Googling how to write a CV seems to be the most obvious way to go.
Guides are thrown up on how to format a CV. But formatting isn’t the only element. It’s not just etiquette that matters, it’s content.
There are several parts to a CV:
For personal details, name and contact information is the most important so employers can get back to you. Things that aren’t required include marital status, age or ethnicity.
Personal statements are just a brief summary of achievements and personal strengths.
Education should include the years of study and place of study.
Qualifications should be a list – for example:
|August 2016||GCSE||Design & Tech: Food Technology||A|
Employment is listed the same as education with the years of employment and place of employment.
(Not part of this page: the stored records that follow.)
Pt2NiZn (Pmmm)

Pt2NiZn was modelled from Pt2CuZn (I4/mmm) by relaxing it anew from a structure of space group Pmmm, then replacing Cu by Ni.

PBEsol: plane-wave DFT (VASP), gave the structure
MACE-MPA-0: machine-learned potential, relaxed for itself
SCAN+rVV10: meta-GGA DFT (VASP), relaxed for itself

Computing times, on virtual CPUs of a shared Intel Xeon server
Method | k-points | One run
PBEsol (VASP) | 14×11×7 | not given
SCAN+rVV10 (VASP) | 14×11×7 | not given
MACE-MPA-0 | n/a | under 1 s on 1 CPU
PBEsol+DMFT (w2dynamics) | 18×14×8 | 7.8 min on 8 CPUs
One run is the wall time to compute the 4-atom cell from scratch, at fixed geometry with those k-points, plus any analysis of its bands, orbitals and charges, which differs between methods. DMFT's k-points and times are for primitive cells, which can have fewer atoms, and one run covers its bands and all the iterations of its loop.

SCAN+rVV10 is the meta-GGA SCAN with nonlocal correlation for dispersion forces. The density of states is a broadened average over interpolated bands, and can be 20% or more from the value at the Fermi level itself. Bulk Pt2NiZn was computed with parallel spins. At its relaxed geometry under PBEsol, the lower of two antiparallel starts ends within 15 meV per magnetic atom, so the true order is left open.

Formation energy (eV/atom): PBEsol gives −0.290, MACE-MPA-0 gives −0.306, SCAN+rVV10 gives −0.398
Spin moment per atom (μB): PBEsol gives 0.23, SCAN+rVV10 gives 0.33
Volume per atom (Å³): PBEsol gives 13.43, MACE-MPA-0 gives 13.96, SCAN+rVV10 gives 13.23
Bulk modulus (GPa): PBEsol gives 225, MACE-MPA-0 gives 185
Density of states at E_F (states/eV per atom): PBEsol gives 1.07, SCAN+rVV10 gives 0.51
Shear modulus (GPa): PBEsol gives 78, MACE-MPA-0 gives 65
Debye temperature from elasticity (K): PBEsol gives 312, MACE-MPA-0 gives 287
Highest phonon at Γ (cm⁻¹): PBEsol gives 235, MACE-MPA-0 gives 189

It has no band gap in PBEsol, and the states at the Fermi level are mainly Ni d and Pt d. Dynamical mean-field theory (PBEsol+DMFT in w2dynamics; U = 8.5 eV and J = 0.93 eV on Ni d) describes the paramagnet at 600 K. Such results depend on U and J. The paramagnet is a Fermi liquid. It has a mass enhancement of 2.0 and no large unscreened d moment.

At 0 K, PBEsol finds no imaginary vibration at the zone centre.

The crystal is orthorhombic, Pmmm (No. 47), with a = 2.754 Å, b = 3.547 Å, c = 5.500 Å. Its sites are Ni 1f (1/2, 1/2, 0); Zn 1h (1/2, 1/2, 1/2); Pt 2q (0, 0, 0.245).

Any work experience should be briefly described, including place of work experience, date, and experience or knowledge gained.
Any other relevant experience or work that might be beneficial for an employer to know about can be noted here. For example, I’ve included some of the opportunities I’ve been afforded at UCB.
Interests are used to show an employer you’re a well-rounded individual as well as skills you might possess to aid you in a job. If you’re high on work experience and employment, this section can be brief, highlighting sports teams or clubs you are a part of. However, if you are short on experience, this is the area to highlight a range of useful skills.
Writing a CV is just about highlighting to an employer the assets you possess, as well as striking a balance between emphasising your qualities but not promising too much. You need to be realistic and honest about your ability as well as show yourself in the most professional light.